Document excerpt »

____________

The particle density of the core material particles of the
carrier is preferably 4.5g/cm3 to 5.2g/cm3, more preferably
4.7g/cm3 to 5.0g/cm3. When the particle density is more than
5.2g/cm3, the coating layer of carrier may be easily exfoliated
because of occurrences of carrier spent from the toner and the
frictional force of inter-carrier particles, and this may easily
lead to degradations in the temporal charge ability. When the
particle density is less than 4.5g/cm3, magnetic binding force
(Fm) will be reduced, as mass per-particle of the carrier will be
reduced, causing more frequent occurrences of carrier adhesions.
The particle density of the core material particles can be
measured with a dry automatic densitometer (ACUPIC 1330,
manufactured by Shimadzu Corporation). And the true density
of core material particles can be determined by measuring the
particles after eliminating air gaps by smashing them.
Existing methods can be employed for smashing the particles,
and for example, a mortar, a millstone, or a ball mill can .be used.
Whatever methods will be used, the most important thing is to
smash particles until all air gaps are eliminated. An X-ray
microscope (TUX-3000W, manufactured by Token Corporation)
can be used to check if all air gaps are eliminated.

____________

What you need to do » List all the tools and instruments that are named in the text on carrier particle density above.

____________

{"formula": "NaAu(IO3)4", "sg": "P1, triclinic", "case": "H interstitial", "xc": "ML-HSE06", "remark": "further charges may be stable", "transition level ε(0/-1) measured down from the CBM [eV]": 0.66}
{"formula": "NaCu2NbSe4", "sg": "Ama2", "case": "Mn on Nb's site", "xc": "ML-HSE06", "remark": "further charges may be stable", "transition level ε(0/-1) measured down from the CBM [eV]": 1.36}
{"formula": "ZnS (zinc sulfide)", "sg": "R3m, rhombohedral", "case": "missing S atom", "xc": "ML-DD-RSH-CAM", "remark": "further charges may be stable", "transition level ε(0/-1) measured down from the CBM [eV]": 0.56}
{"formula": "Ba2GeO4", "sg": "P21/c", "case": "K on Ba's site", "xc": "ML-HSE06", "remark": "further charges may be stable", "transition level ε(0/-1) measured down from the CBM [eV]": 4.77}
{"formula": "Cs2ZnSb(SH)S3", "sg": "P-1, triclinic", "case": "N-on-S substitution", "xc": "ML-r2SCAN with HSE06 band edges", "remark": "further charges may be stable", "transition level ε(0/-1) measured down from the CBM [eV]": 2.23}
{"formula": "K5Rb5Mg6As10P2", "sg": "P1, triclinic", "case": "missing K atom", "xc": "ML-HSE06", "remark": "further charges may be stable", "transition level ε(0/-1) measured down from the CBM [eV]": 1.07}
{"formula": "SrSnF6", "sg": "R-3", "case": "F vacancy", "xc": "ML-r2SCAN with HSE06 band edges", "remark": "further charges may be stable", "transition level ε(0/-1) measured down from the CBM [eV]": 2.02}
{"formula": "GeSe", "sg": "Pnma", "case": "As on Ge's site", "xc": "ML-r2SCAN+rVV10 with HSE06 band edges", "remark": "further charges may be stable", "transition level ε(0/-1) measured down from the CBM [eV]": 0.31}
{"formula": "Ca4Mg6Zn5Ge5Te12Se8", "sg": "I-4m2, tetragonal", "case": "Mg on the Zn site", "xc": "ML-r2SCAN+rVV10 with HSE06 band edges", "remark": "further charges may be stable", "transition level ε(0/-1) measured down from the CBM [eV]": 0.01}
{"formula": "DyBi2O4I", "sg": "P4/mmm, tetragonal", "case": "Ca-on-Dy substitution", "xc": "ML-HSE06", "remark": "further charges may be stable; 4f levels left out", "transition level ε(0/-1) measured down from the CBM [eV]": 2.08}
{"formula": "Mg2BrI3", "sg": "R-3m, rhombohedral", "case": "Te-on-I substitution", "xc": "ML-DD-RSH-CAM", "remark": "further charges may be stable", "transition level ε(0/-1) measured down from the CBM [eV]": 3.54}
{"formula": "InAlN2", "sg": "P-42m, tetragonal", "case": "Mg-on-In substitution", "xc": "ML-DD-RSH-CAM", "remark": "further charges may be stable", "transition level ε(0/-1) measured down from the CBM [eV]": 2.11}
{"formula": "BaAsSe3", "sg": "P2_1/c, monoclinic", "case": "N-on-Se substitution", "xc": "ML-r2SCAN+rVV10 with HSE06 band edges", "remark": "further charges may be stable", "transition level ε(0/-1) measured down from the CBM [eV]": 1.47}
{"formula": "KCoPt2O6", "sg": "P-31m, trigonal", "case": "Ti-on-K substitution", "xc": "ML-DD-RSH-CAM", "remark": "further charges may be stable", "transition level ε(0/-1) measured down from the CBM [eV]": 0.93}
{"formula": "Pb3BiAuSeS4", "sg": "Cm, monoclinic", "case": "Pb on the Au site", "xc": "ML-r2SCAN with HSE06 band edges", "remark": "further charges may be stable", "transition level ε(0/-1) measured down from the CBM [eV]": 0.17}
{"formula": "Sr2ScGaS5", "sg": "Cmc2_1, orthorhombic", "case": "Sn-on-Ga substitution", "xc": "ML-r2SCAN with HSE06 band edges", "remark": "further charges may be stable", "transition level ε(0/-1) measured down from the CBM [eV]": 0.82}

____________

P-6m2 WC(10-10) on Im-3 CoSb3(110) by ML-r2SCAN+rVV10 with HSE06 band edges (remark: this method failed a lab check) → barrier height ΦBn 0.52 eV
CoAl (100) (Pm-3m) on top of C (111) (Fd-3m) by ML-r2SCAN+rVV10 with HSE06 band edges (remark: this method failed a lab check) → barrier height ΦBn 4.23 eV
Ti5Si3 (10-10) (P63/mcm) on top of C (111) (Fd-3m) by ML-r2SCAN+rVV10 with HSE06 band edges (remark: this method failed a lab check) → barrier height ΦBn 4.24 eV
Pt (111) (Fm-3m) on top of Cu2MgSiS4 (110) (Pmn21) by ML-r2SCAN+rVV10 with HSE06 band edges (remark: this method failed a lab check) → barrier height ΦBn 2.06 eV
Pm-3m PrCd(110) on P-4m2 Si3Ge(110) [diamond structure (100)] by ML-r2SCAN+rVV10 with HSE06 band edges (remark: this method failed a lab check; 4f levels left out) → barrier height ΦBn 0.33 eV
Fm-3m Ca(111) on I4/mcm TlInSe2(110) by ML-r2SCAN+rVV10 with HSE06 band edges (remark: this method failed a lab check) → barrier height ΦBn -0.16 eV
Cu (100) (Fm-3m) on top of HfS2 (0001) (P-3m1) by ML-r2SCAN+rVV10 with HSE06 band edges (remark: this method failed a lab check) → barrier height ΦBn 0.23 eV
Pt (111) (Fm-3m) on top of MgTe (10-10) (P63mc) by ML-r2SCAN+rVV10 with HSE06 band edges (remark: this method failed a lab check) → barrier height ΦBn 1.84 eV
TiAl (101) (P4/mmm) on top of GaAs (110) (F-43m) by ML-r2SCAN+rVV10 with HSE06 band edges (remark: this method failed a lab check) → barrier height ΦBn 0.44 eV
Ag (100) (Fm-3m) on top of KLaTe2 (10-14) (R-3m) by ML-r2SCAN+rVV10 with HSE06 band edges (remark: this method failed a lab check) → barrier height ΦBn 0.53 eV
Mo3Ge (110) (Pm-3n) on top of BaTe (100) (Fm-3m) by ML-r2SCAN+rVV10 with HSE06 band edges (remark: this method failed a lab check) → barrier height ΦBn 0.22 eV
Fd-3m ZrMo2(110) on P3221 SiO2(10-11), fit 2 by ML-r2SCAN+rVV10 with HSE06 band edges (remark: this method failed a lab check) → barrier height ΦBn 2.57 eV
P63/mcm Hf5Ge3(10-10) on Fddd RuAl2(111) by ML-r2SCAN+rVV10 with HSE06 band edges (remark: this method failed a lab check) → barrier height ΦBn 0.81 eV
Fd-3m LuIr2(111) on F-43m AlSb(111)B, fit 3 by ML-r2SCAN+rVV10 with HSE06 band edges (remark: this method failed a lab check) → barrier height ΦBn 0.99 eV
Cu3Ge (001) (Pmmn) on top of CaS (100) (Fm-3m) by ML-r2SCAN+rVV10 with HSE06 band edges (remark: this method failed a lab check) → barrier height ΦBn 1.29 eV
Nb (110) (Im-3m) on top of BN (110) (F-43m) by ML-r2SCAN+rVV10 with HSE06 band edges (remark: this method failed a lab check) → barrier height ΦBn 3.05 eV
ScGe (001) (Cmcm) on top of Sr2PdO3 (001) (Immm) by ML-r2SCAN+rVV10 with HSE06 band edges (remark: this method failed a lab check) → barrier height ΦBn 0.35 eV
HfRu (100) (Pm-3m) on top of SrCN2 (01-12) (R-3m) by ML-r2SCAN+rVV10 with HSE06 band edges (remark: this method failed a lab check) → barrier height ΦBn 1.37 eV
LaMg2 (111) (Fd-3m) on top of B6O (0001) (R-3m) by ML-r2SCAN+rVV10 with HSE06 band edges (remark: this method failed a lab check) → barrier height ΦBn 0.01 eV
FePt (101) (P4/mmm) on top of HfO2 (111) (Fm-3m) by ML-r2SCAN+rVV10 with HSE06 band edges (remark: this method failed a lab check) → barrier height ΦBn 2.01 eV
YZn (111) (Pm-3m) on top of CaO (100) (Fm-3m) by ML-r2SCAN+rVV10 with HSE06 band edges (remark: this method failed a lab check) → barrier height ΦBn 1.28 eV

____________

Output of the task » The tools and instruments are a dry automatic densitometer (ACUPIC 1330), a mortar, a millstone, a ball mill, and an X-ray microscope (TUX-3000W).